▶ Problem to solve
According to the text below on the Western Cape drought, which dam is the largest in that province?

▶ Source passage
--- START ---
In 2017, Western Cape Premier Helen Zille declared her province a disaster area because of the drought. In March, the ruling African National Congress’ minister for cooperative governance, Zweli Mkhize, declared a national state of emergency. However, with the arrival of winter rains, Mkhize decided not to renew the state of emergency when it expired on June 13.

More on:

South Africa

Climate Change

Food and Water Security

Sub-Saharan Africa

The weather is finally improving. In May, South Africa’s late autumn, more cold fronts than usual pushed across the Western Cape, bringing rain. The South African Weather Service expects “slightly above normal” rainfall this winter season. Water levels in dams around Cape Town are also improving. In early June they were at 32.1 percent of normal capacity, compared to 29.8 percent the week before and 20.9 percent a year earlier. The largest dam in Western Cape, Theewaterskloof, is at 21.5 percent of capacity.

Weather experts caution that the welcome rain has not officially broken the long drought. According to the National Drought Coordinating Committee, however, the acute phase of the drought in Western, Eastern, and Northern Cape has ended. It suggested the region is now entering a “resilience building” phase, where officials will focus on adapting to water scarcity exacerbated by climate change.

Like the Los Angeles and Phoenix metropolitan areas, Cape Town’s population has been growing steadily over the past decade and a half, adding over a million people from 2001 to 2016 to reach just over four million. The city is wealthy, with a per capita income close to $16,000, and there has been improvement in the quality of township housing, albeit from a low base. However, the city’s water use has increased as precipitation levels have decreased—this is the new reality to which Cape Town, and many other cities around the world, will need to build “resilience.”
--- END ---
▶ Input data
--- START ---
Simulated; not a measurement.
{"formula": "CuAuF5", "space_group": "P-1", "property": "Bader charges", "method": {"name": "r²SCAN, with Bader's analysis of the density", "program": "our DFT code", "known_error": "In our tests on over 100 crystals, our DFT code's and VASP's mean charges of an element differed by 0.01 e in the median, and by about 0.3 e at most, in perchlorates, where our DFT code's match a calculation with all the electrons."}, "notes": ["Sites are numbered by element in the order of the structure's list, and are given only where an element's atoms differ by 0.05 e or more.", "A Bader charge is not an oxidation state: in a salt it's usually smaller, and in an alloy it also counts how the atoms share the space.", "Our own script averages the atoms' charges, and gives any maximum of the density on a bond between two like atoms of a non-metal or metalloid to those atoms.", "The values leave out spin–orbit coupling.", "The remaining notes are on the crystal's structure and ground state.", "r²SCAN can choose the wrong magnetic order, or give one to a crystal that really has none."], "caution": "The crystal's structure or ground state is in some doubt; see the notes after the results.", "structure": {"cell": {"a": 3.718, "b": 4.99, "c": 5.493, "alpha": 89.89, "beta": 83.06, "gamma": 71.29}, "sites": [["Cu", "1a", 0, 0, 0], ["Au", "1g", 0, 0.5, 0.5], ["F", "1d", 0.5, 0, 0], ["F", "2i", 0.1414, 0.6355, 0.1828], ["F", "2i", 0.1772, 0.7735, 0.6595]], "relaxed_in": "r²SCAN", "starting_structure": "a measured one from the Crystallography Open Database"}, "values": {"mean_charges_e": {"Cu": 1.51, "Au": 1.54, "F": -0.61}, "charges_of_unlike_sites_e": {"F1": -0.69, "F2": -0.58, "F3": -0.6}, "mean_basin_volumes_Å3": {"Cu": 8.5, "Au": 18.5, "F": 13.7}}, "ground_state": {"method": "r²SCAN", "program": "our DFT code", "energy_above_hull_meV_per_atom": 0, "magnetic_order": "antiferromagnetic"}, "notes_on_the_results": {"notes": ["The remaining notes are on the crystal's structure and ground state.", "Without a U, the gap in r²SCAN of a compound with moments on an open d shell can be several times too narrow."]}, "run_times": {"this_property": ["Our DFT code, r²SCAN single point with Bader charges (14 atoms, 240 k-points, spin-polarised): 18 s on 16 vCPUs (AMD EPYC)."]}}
--- END ---
--- START ---
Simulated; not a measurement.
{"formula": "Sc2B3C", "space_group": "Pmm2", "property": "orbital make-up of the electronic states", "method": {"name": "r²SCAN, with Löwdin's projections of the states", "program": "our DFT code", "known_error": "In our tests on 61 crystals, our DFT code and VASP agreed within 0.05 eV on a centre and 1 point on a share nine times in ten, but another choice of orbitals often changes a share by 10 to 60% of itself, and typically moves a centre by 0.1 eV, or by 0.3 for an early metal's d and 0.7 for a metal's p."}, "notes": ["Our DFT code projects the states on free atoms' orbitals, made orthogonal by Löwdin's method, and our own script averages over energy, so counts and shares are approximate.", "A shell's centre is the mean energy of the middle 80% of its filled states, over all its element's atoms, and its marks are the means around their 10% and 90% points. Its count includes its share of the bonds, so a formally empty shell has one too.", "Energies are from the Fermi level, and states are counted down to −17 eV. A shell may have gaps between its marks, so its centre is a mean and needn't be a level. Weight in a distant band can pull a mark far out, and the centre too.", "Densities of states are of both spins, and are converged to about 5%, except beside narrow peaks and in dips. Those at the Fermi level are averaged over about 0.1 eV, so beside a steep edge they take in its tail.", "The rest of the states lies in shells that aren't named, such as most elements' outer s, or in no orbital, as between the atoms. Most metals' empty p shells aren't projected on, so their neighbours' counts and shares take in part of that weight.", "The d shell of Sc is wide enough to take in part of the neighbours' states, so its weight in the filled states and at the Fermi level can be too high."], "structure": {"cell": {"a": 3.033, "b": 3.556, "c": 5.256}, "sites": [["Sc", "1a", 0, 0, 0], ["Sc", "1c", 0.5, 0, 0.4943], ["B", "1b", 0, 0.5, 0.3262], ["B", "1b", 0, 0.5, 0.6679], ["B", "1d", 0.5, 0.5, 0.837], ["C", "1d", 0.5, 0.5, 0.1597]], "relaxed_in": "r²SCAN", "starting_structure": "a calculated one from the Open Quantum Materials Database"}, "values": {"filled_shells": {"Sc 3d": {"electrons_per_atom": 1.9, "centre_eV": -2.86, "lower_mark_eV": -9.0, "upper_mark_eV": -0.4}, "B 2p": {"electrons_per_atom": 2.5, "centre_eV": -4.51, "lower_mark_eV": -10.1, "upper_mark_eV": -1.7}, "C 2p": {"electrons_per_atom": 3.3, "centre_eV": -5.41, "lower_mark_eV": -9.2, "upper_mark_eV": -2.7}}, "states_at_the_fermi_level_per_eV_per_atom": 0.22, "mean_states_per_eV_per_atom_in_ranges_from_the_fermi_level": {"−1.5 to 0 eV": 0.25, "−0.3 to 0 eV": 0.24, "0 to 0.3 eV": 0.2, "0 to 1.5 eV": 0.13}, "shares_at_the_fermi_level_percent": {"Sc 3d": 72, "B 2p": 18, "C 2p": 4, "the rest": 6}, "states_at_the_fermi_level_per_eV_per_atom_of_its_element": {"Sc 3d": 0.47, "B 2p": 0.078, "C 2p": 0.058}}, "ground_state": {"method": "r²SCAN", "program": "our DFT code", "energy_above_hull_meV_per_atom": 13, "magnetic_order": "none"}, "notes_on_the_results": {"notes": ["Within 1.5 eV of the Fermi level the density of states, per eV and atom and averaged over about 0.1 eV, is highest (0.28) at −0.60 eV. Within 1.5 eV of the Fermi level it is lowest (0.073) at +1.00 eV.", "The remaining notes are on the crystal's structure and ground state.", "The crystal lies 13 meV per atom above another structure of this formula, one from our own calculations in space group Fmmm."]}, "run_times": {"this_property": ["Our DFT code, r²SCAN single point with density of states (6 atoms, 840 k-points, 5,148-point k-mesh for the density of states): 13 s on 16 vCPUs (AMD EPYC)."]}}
--- END ---
--- START ---
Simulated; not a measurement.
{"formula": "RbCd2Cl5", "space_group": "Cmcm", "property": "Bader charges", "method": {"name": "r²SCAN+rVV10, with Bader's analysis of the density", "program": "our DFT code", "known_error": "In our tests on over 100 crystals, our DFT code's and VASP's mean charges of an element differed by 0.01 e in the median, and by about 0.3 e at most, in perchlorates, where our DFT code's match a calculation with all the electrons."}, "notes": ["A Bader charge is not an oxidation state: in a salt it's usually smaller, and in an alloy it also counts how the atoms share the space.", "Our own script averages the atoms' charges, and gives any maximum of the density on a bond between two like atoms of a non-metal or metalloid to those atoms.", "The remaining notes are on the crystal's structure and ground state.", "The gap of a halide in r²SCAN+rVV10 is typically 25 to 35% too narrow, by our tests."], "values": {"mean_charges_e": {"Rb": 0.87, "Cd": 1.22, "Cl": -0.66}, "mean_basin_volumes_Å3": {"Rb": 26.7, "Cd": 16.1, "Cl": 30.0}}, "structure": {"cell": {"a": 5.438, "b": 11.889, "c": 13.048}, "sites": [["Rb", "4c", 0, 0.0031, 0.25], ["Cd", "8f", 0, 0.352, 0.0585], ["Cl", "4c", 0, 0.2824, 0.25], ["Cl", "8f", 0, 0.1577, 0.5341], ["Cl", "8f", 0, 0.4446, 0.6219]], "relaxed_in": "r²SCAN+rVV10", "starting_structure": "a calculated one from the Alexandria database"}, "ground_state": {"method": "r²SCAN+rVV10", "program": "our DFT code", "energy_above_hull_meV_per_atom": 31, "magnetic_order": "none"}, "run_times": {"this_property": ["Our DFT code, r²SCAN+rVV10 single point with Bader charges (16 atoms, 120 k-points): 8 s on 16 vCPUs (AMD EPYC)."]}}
--- END ---
▶ Output of the task
Theewaterskloof.